However, the academy cautioned that the government may not be empowered by the erosion - rather it may be ordinary people who may become “the nemesis of privacy.”

The verdict was based on today’s world of “matchbox-sized camcorders, camera-phones, always-on broadband, RFID” and the explosion of online portals that host photographs.

“Civilians…can expect their image to be captured not only by CCTV cameras, but by amateur photographers who will publish their pictures on the Web,” the academy said.

“It has commonly been accepted that a photographer wishing to publish a photograph must seek permission from anyone appearing in it, but current behaviour makes this almost impossible.

“As ways of searching the internet also improve, pictures, and other personal information, on hitherto obscure web pages will become easier to locate.”

It added that citizens are in no position to accept or reject surveillance, meaning the definition of what counts as a reasonable expectation of privacy will “inevitably change.”

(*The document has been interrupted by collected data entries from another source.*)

DFT results

PdRuSi4 (space group R-3m), As_Si (10-fold site), 6.25% As by DFT-PBEsol → density of states within about 0.4 eV of the Fermi level 0.328 states/eV per atom
FeCo2NiB2 (space group Cm) by PET-OMat-S (machine-learned potential) → volume 8.8 Å³/atom
N2VW (space group Imm2), Mn_V, 1 in 8 by DFT-PBEsol → density of states within about 0.4 eV of the Fermi level 0.437 states/eV per atom, spin polarisation near the Fermi level 2.35 %, net spin moment of the cell 3.636 μB, largest spin moment on one atom 2.766 μB
diantimony triselenide (Sb2Se3) (space group Pnma), sheet, 1 layer by PBE+D2 → electron affinity 4.35 eV [lab value: Sb2Se3 (Pnma): electron affinity = 4.15 eV]
rutile VO2 (space group P42/mnm), (001) surface, 6.8 Å film by DFT (LDA) → mean distance to the nearest neighbour 1.817 Å, distance between the film's outermost nuclei 5.452 Å, shortest distance between two atoms 1.752 Å
Ge2Si6Ta2VW (space group I4mm) by MACE-MPA-0 (machine-learned potential) → formation energy -0.31 eV/atom
CNH6F (space group R3m), sheet, 3 layers by PBEsol+D3(BJ) (remark: doubtful) → ionization potential 7.78 eV
ordered Sn0.75Si0.25O2 (space group R-3), neutral V_O (next to 3 Sn), 24-atom cell, from the pure elements by MACE-MPA-0 (machine-learned potential) → formation energy 3.24 eV
ordered InP0.5As0.5 (space group R3m), Pb_In (next to 3 As and 1 P), under +3% of biaxial strain in the (0001) plane ({111} on the underlying cubic axes), 1 in 14 by DFT (r2SCAN) (remark: doubtful: it includes the strain energy of another functional's geometry) → substitution energy 1.08 eV
Al2CNTi4 (space group P-3m1) by DFT-PBE → formation energy -0.96 eV/atom
(100)-oriented ordered Ga0.5Al0.5N surface (space group Pmn2_1), 9.5 Å film by HSE06@PBE → calculated band gap 3.59 eV
CdPb3S4 (space group R-3m) by DFT-PBEsol → lattice constant a 4.085 Å, lattice constant c 39.94 Å, density 7.443 g/cm³, mean distance to the nearest neighbour 2.862 Å, shortest distance between two atoms 2.753 Å
ordered LaAl1.5In0.5 (space group Pmm2), Ge_Al (next to 3 Al), 1 in 12 by DFT-PBE → density of states within about 0.4 eV of the Fermi level 0.621 states/eV per atom
(100)-oriented rutile tin(IV) oxide surface (space group P4_2/mnm), 12.1 Å film by MACE-MPA-0 (machine-learned potential) → surface energy 1.14 J/m2
(111)-oriented L12 AuCu3 surface (space group Pm-3m), 6.6 Å film by DFT-PBE → calculated band gap 0.00 eV [lab value: bulk AuCu3 (Pm-3m): band gap = 0 eV (a metal, no gap)]
ordered Ge1.5Si1.5N4 (space group P-6), O_N (next to 1 Ge and 2 Si), 1 in 24 by WC (remark: doubtful: it includes the strain energy of another functional's geometry) → substitution energy 0.02 eV
half-Heusler lithium zinc arsenide by DFT-PBE → hole mass (harmonic mean over directions) 0.102 m_e
(10-10)-oriented C2TiW surface (space group R-3m), 3.5 Å film by DFT (r2SCAN) (remark: doubtful: it includes the strain energy of another functional's geometry) → surface energy 2.84 J/m2
(100)-oriented GePbSSe surface (space group Pmn2_1), 10.2 Å film by revTPSS → electron affinity 3.87 eV
P2TaV (space group C2) by DFT-PBEsol → lattice constant a 4.584 Å, lattice constant b 10.94 Å, lattice constant c 7.200 Å, β of the conventional cell 108.1 °
HfZrSe4 (space group R-3m) by DFT-PBEsol → volume 21.1 Å³/atom
N5Nb2Ta2Ti (space group C2/m) by DFT-PBEsol → density of states within about 0.2 eV of the Fermi level 0.352 states/eV per atom, shear modulus (Hill average) 152.4 GPa, Young's modulus (Hill average) 396.3 GPa
aluminum fluoride oxide (AlOF) (space group Pmmn), sheet, 3 layers by PBE+D3(BJ) → calculated smallest direct gap 5.576 eV
(110)-oriented PbZn surface (space group Pm-3m), 15.5 Å film by RPBE → work function 3.81 eV
Cl4MnZn (space group C2/m), sheet, 2 layers by B3LYP → ionization potential 7.91 eV
Zr2Co6Cu6P7 (space group Pm) by PET-OMat-S (machine-learned potential) → shear modulus (Hill average) 54.88 GPa, Young's modulus (Hill average) 146.2 GPa
In2SeS (space group R3m), Te substituting for S, 1 in 7 by DFT (LDA) (remark: doubtful: it includes the strain energy of another functional's geometry) → substitution energy 0.77 eV
MgSi (space group P-1), Zn_Mg (site 2 of 3), 1 in 18 by DFT-PBE (remark: doubtful: it includes the strain energy of another functional's geometry) → substitution energy 0.47 eV
(100)-oriented OsSSn surface (space group Pmn2_1), 7.6 Å film by DFT-PBEsol → electron affinity 4.37 eV
Ga4TeSeS2 (space group P3m1), neutral Te interstitial, 32-atom cell by hybrid DFT (HSE06) → calculated widest gap near the Fermi level 0.784 eV, calculated gap between filled and empty levels 0.784 eV
ordered Hf0.75Zr0.25S1.25Se0.75 (space group Cm), Sc_Hf (next to 4 S and 2 Se), 1 in 6 by PBE+D3(BJ) (remark: doubtful) → substitution energy 0.20 eV
(110)-oriented B2 AgSc surface, 7.2 Å film by DFT-PBEsol → mean distance to the nearest neighbour 2.859 Å, distance between the film's outermost nuclei 4.769 Å, shortest distance between two atoms 2.796 Å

According to the academy, the only solution lies with the designers and architects of new IT systems, as well as engineers, who it said have a responsibility to enhance data protection.

“Research should be pursued into the possibility of 'designing for privacy' and a concern for privacy should be encouraged amongst practising engineers and engineering teachers,” the study added.

“Possibilities include designing methods of payment for travel and other goods and services without revealing identity; and protecting electronic personal information by using similar methods to those used for protecting copyrighted electronic material.”

Engineers and IT professionals are however powerless to act against the growing network of CCTV cameras, which the academy said may, overall, be counterproductive.

The academy cited an increasing amount of evidence that CCTV operators engage in racial and socio-economic profiling, which typically penalises black males.

According to Norris and Armstrong, the “gaze of the cameras do not fall equally on users of the street but on those who are stereotypically predefined as potentially deviant, or through appearance and demeanor are singled out by operators as unrespectable.”

CCTV cameras were this week reported to be the subject of a major upgrade by the Home Office following concern from police about the quality of images supplied as evidence.

The Daily Telegraph has claimed new laws would require camera operators to ensure that their equipment records images good enough for police investigations.

Figures show Britain has by far the largest number of surveillance cameras in the world with an estimated five million in public and private ownership – about one for every 12 people.